*Exercise brief*
Output everything in the listing exactly, with no line missing.
═══
Relaxed structures: RuO2

The amount of Cl in RuO2 was varied, by putting it in place of one O atom in cells of 24, 12 and 6 atoms. In each cell the atoms and the lattice relaxed.

Cl substituting for O in RuO2 (P42/mnm), 6.25% Cl, relaxed in PBEsol (VASP):
{"group": "Imm2", "cell": {"a": 6.306, "b": 12.472, "c": 6.519}, "sites": [["Cl", "2a", 0, 0, 0.2064], ["O", "2a", 0, 0, 0.8247], ["O", "2b", 0, 0.5, 0.1877], ["O", "2b", 0, 0.5, 0.8014], ["O", "4d", 0, 0.2534, 0.1924], ["O", "4d", 0, 0.2568, 0.7941], ["O", "8e", 0.192, 0.3738, 0.4896], ["O", "8e", 0.194, 0.1255, 0.5127], ["Ru", "2a", 0, 0, 0.5432], ["Ru", "2b", 0, 0.5, 0.4916], ["Ru", "4d", 0, 0.1357, 0.99], ["Ru", "4d", 0, 0.2502, 0.4959], ["Ru", "4d", 0, 0.3769, 0.9956]]}

Cl substituting for O in RuO2 (P42/mnm), 12.5% Cl, relaxed in PBEsol (VASP):
12
Lattice="4.6136 -0.1523 3.127 -0.1523 4.6136 3.127 -4.6136 0.1523 3.127" pbc="T T T"
O -0.901 0.901 1.564
O 1.361 1.384 3.112
O -3.252 1.537 3.142
O -1.537 3.252 3.142
Ru -0.075 4.537 3.234
Cl -0.973 0.973 4.691
Ru 2.282 2.18 4.691
Ru -2.575 2.575 4.691
O 0.885 3.576 4.691
Ru -0.075 4.537 6.147
O -1.537 3.252 6.239
O 0.718 3.744 7.818

Cl substituting for O in RuO2 (P42/mnm), 25% Cl, relaxed in PBEsol (VASP):
6
Lattice="0 0 3.1381 4.7963 -0.3444 0 -0.3444 4.7963 0" pbc="T T T"
O 1.339 1.387 0
O 3.065 3.113 0
Ru -0.165 4.617 0
Cl 3.757 0.695 1.569
Ru 2.074 2.378 1.569
O 0.715 3.737 1.569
═══
*Reply*
Relaxed structures: RuO2

The amount of Cl in RuO2 was varied, by putting it in place of one O atom in cells of 24, 12 and 6 atoms. In each cell the atoms and the lattice relaxed.

Cl substituting for O in RuO2 (P42/mnm), 6.25% Cl, relaxed in PBEsol (VASP):
{"group": "Imm2", "cell": {"a": 6.306, "b": 12.472, "c": 6.519}, "sites": [["Cl", "2a", 0, 0, 0.2064], ["O", "2a", 0, 0, 0.8247], ["O", "2b", 0, 0.5, 0.1877], ["O", "2b", 0, 0.5, 0.8014], ["O", "4d", 0, 0.2534, 0.1924], ["O", "4d", 0, 0.2568, 0.7941], ["O", "8e", 0.192, 0.3738, 0.4896], ["O", "8e", 0.194, 0.1255, 0.5127], ["Ru", "2a", 0, 0, 0.5432], ["Ru", "2b", 0, 0.5, 0.4916], ["Ru", "4d", 0, 0.1357, 0.99], ["Ru", "4d", 0, 0.2502, 0.4959], ["Ru", "4d", 0, 0.3769, 0.9956]]}

Cl substituting for O in RuO2 (P42/mnm), 12.5% Cl, relaxed in PBEsol (VASP):
12
Lattice="4.6136 -0.1523 3.127 -0.1523 4.6136 3.127 -4.6136 0.1523 3.127" pbc="T T T"
O -0.901 0.901 1.564
O 1.361 1.384 3.112
O -3.252 1.537 3.142
O -1.537 3.252 3.142
Ru -0.075 4.537 3.234
Cl -0.973 0.973 4.691
Ru 2.282 2.18 4.691
Ru -2.575 2.575 4.691
O 0.885 3.576 4.691
Ru -0.075 4.537 6.147
O -1.537 3.252 6.239
O 0.718 3.744 7.818

Cl substituting for O in RuO2 (P42/mnm), 25% Cl, relaxed in PBEsol (VASP):
6
Lattice="0 0 3.1381 4.7963 -0.3444 0 -0.3444 4.7963 0" pbc="T T T"
O 1.339 1.387 0
O 3.065 3.113 0
Ru -0.165 4.617 0
Cl 3.757 0.695 1.569
Ru 2.074 2.378 1.569
O 0.715 3.737 1.569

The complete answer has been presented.